Her site covers all of this and more, and I'm really excited to delve into her archives a bit.
I think what I love the most about this short, easy-to-read little book is that it is equal parts inspiration and practical suggestions. Like I said, we have some well-established budgeting practices at this point, but Jessi made me feel encouraged to re-commit to staying on budget and out of debt. I liked that she had creative solutions, but I especially loved how much she highlighted the importance of knowing why you are sticking to your budget.
At our current stage, we aren't saving for retirement or a home yet. We're sticking to a budget so we can invest in Andrew's education (i.e. making do with lower pay so that Andrew can get his ph.D) and give me career flexibility (i.e. doing freelance writing and speaking without having to be tied down to a salaried position) so that I can care full-time for our daughters. For us, this is especially important, because it's where we feel God is calling us in our lives, and in this stage of living out our vocations. I know all of that, of course, but Jessi's book made me stop and think about that in a more intentional way than I have in a while.

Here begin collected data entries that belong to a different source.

Calculated properties

- ZnInGaO4 (R3m), Ca on Ga's site, in the growth that favours it most, with chemical potentials relative to the elements of -5.47 eV for Ca and -3.76 eV for Ga: r²SCAN with HSE06 band edges (remark: not checked against measurements) formation energy E_f of the defect with charge +1 for a Fermi level at the top of the valence band 2.90 eV, formation energy E_f of the defect with charge -1 for a Fermi level at the top of the valence band 3.19 eV, defect formation energy at mid-gap 1.67 eV
- anatase titanium dioxide (I41/amd, #141), calcium on the titanium site (Ca(Ti)), in the growth that favours it most, with chemical potentials relative to the elements of -6.19 eV for Ca and -7.8 eV for Ti: r²SCAN with HSE06 band edges (remark: not checked against measurements) formation energy E_f of the defect with charge +2 for a Fermi level at the top of the valence band 2.82 eV, formation energy E_f of the defect with charge 0 for a Fermi level at the top of the valence band 4.87 eV, formation energy E_f of the defect with charge -2 for a Fermi level at the top of the valence band 6.70 eV, defect formation energy at mid-gap 3.07 eV
- polar orthorhombic hafnium oxide (Pca21, #29), niobium on the hafnium site (Nb(Hf)), with the pure elements as reservoirs: HSE06 (remark: an unsure finite-size correction; a hybrid suits this metal reservoir poorly; not checked against measurements) formation energy E_f of the defect with charge -5 for a Fermi level at the top of the valence band 30.11 eV
- C-type yttrium oxide, platinum interstitial defect (Pt(i)), in the growth that favours it most, with chemical potentials relative to the elements of 0 eV for Pt: r²SCAN with HSE06 band edges (remark: a lower state may be missing; not checked against measurements) formation energy E_f of the defect with charge +2 for a Fermi level at the top of the valence band -0.74 eV, formation energy E_f of the defect with charge +1 for a Fermi level at the top of the valence band 1.93 eV, formation energy E_f of the defect with charge 0 for a Fermi level at the top of the valence band 4.02 eV, formation energy E_f of the defect with charge -1 for a Fermi level at the top of the valence band 8.53 eV, formation energy E_f of the defect with charge -2 for a Fermi level at the top of the valence band 11.74 eV, formation energy E_f of the defect with charge -3 for a Fermi level at the top of the valence band 17.30 eV
- zinc-blende AlAs (F-43m), Ag on Al's site, in the growth that favours it most, with chemical potentials relative to the elements of 0 eV for Ag and -1.25 eV for Al: r²SCAN with HSE06 band edges + a polaron self-interaction correction (remark: not checked against measurements) formation energy E_f of the defect with charge -1 for a Fermi level at the top of the valence band 2.67 eV, defect formation energy at mid-gap 1.63 eV
- zinc blende GeSi, sodium interstitial defect (Na(i)), in the growth that favours it most, with chemical potentials relative to the elements of -0.42 eV for Na: r²SCAN with HSE06 band edges (remark: a lower state may be missing; not checked against measurements) formation energy E_f of the defect with charge +1 for a Fermi level at the top of the valence band 1.27 eV, defect formation energy at mid-gap 1.81 eV
- diamond-cubic germanium (Fd-3m, #227), arsenic interstitial defect (As(i)), in the growth that favours it most, with chemical potentials relative to the elements of -0.12 eV for As: r²SCAN with HSE06 band edges (remark: an unsure finite-size correction; a lower state may be missing; not checked against measurements) formation energy E_f of the defect with charge +1 for a Fermi level at the top of the valence band 3.63 eV, formation energy E_f of the defect with charge 0 for a Fermi level at the top of the valence band 4.00 eV, formation energy E_f of the defect with charge -1 for a Fermi level at the top of the valence band 4.38 eV, defect formation energy at mid-gap 4.00 eV
- rhombohedral PZT 50/50 (R3m, #160), carbon on the oxygen site (C(O)), on the 9b site with 1 Zr + 1 Ti + 1 Pb neighbours at a mean 2.19 Å, in the growth that favours it most, with chemical potentials relative to the elements of -0.09 eV for C and -2.49 eV for O: r²SCAN with HSE06 band edges (remark: not checked against measurements) formation energy E_f of the defect with charge -1 for a Fermi level at the top of the valence band 7.39 eV, formation energy E_f of the defect with charge -2 for a Fermi level at the top of the valence band 9.12 eV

Compound & Space group & Case & Functional & Remark & Result \\
\hline
a free-standing (101) film of 8 cation layers cut from polar orthorhombic (Pca21) HfO2 & - & polar axis c, with 3 NH3 taken up on each face per 36 Å² cell & r2SCAN+rVV10 & not checked against measurements; it may have no barrier to the lower form; only metastable & mean cation Bader charge QB in cation layer 7 from the positively polarised surface 2.66 e; mean cation Bader charge QB in cation layer 8 from the positively polarised surface 2.62 e \\
amorphous ternary oxide containing gallium and zinc in a mole ratio of 2 to 1 & - & O atom (bonded to 2 Ga and 1 Zn; 2.86 Å from the defect) at interstitial H (charge -1; as H on metal; nearest metals Ga at 1.6 Å, Ga at 1.9 Å, Ga at 2.6 Å, Zn at 2.7 Å and Zn at 3.2 Å) & r2SCAN & not checked against measurements; a learned potential made the glass; usually not the lowest form at this charge; without the cell's charged background, about 0.2 eV higher per unit of positive charge; with the core hole its sign may differ & O 1s XPS binding energy shift (initial-state approximation) referenced to the mean of all O sites in the defect-free film 0.31 eV; O 1s binding energy shift in the initial-state approximation, relative to the same atom without the defect 0.04 eV \\
Cu & Fm-3m & substitutional B & LAK + defect scattering theory & - & dρ_0/dc (c → 0) 2.92 μΩ cm per at.% \\
amorphous In-Ga-Zn oxide (In:Ga:Zn = 4:1:1) & - & In atom (bonded to 5 O at 2.01 to 2.24 Å), defect-free, quenched sample 3 & HSE06 on r2SCAN geometries & such values missed their lab check, which had only other elements; a learned potential made the glass & ¹¹⁵In nuclear quadrupole coupling constant (C_Q) -411 MHz \\
bare RuAl(110) & - & surface Ru atom (bonded to 6 Al and 4 Ru, and to 2 C of the adsorbate; 0.1 Å above the adsorbate-free surface's top heavy atom) beside intact adsorbed acetylacetone (enol), coverage 1.00 per nm² & PBEsol ΔSCF on r2SCAN+rVV10 geometries & its lab check passed, but had no case like this; its calibration, in a metal, may not carry over & Ru 3d5/2 BE (vs. EF, one-point calibration to experiment) 278.88 eV \\
LiNbO3 & R3c & LiNbO3-type phase, stretched in the [10-11] direction under uniaxial stress conditions & r2SCAN & past the first instability in r2SCAN & true tensile stress σ at ε = 9.4% 10.5 GPa \\
adatom of silicon on the Si-terminated (011) facet of RhSi in the MnP structure & - & ideal surface with the energetically preferred termination & RPBE & the same calculation in r2SCAN missed its lab check on pure metals' adatoms & migration barrier parallel to [100] 1.23 eV; effective diffusion barrier along [100], formation energy plus migration barrier, stoichiometric crystal at 300 °C 1.68 eV; hopping barrier across [100] 0.70 eV; diffusion activation energy normal to [100], including the defect formation energy, for the stoichiometric crystal at 300 °C 1.16 eV \\
gas-phase dissociation HfCp(OH)⁻ → Hf(OH)⁻ + Cp & - & - & ωB97M-V//ωB97X-D3(BJ) & not checked against measurements; an electronic state is unsure & energy of dissociation at 0 K 4.66 eV \\
bare Mo(110) & - & reaction Al(iBu)3 → C12H26Al* + H* (by C-H scission; Al(iBu)3 = triisobutylaluminium), 1.54 nm² cell & rev-vdW-DF2//r2SCAN+rVV10 & not checked against measurements & ΔE_rxn (separated reactants → adsorbed products, surface annealed) -2.89 eV \\
gas-phase reaction Mo(EtCp)2H2 + NH3 → Mo(EtCp)H2(NH2) + EtCpH & - & - & transition-state theory on r2SCAN-D4//PBE0-D3(BJ) & not checked against measurements; the saddle lies below the separated products; the barrier from the reactants' complex may be much higher & log10 k_eff (s⁻¹) per molecule at 100 Pa co-reactant pressure and 200 °C -16.6; log10 k_eff (s⁻¹) per molecule at 100 Pa co-reactant pressure and 300 °C -13.3; log10 k_eff (s⁻¹) per molecule at 100 Pa co-reactant pressure and 400 °C -11.0 \\
pair of neutral Be and Ta atoms in vacuum & - & lowest state found, referenced to the free atoms & scalar-relativistic CCSD(T) & not checked against measurements & interaction energy at a separation of 0.15 Å 8659.9 eV; interaction energy at a separation of 0.2 Å 4772.3 eV; interaction energy at a separation of 0.25 Å 2890.0 eV; interaction energy at a separation of 0.3 Å 1882.3 eV; interaction energy at a separation of 0.35 Å 1282.5 eV; interaction energy at a separation of 0.4 Å 896.9 eV \\
gas-phase dissociation GeMe3(SiCl3)⁻ → GeMe2(SiCl3)⁻ + CH3 & - & - & ωB97M-V//ωB97X-D3(BJ) & not checked against measurements & energy of dissociation at 0 K 1.38 eV \\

I can't overemphasize enough how strongly our family believes that money is only a means to an end - that is, the only reason to have money is to provide for our family's needs and the needs of others. For our family, stewardship is so important, as is generosity. I love that Jessi's book is 100% compatible with that mindset. She doesn't discuss charitable giving specifically, but her whole approach to money is that money only matters in the context of what is most important to your family, and in the context of your family's goals.
Like, I said, she has plenty of practical advice, too, some of which flows off her blog. One of her blog posts that I'm most excited to look at my closely is her post about her family's budget. I find concrete examples so helpful!
Looking for a wedding gift or hoping to be more intentional with your family's budget? I think I know just where to point you... ;-)
note: I was part of Jessi's book launch team, so I did get a free copy of the book for review. However, all opinions are my own.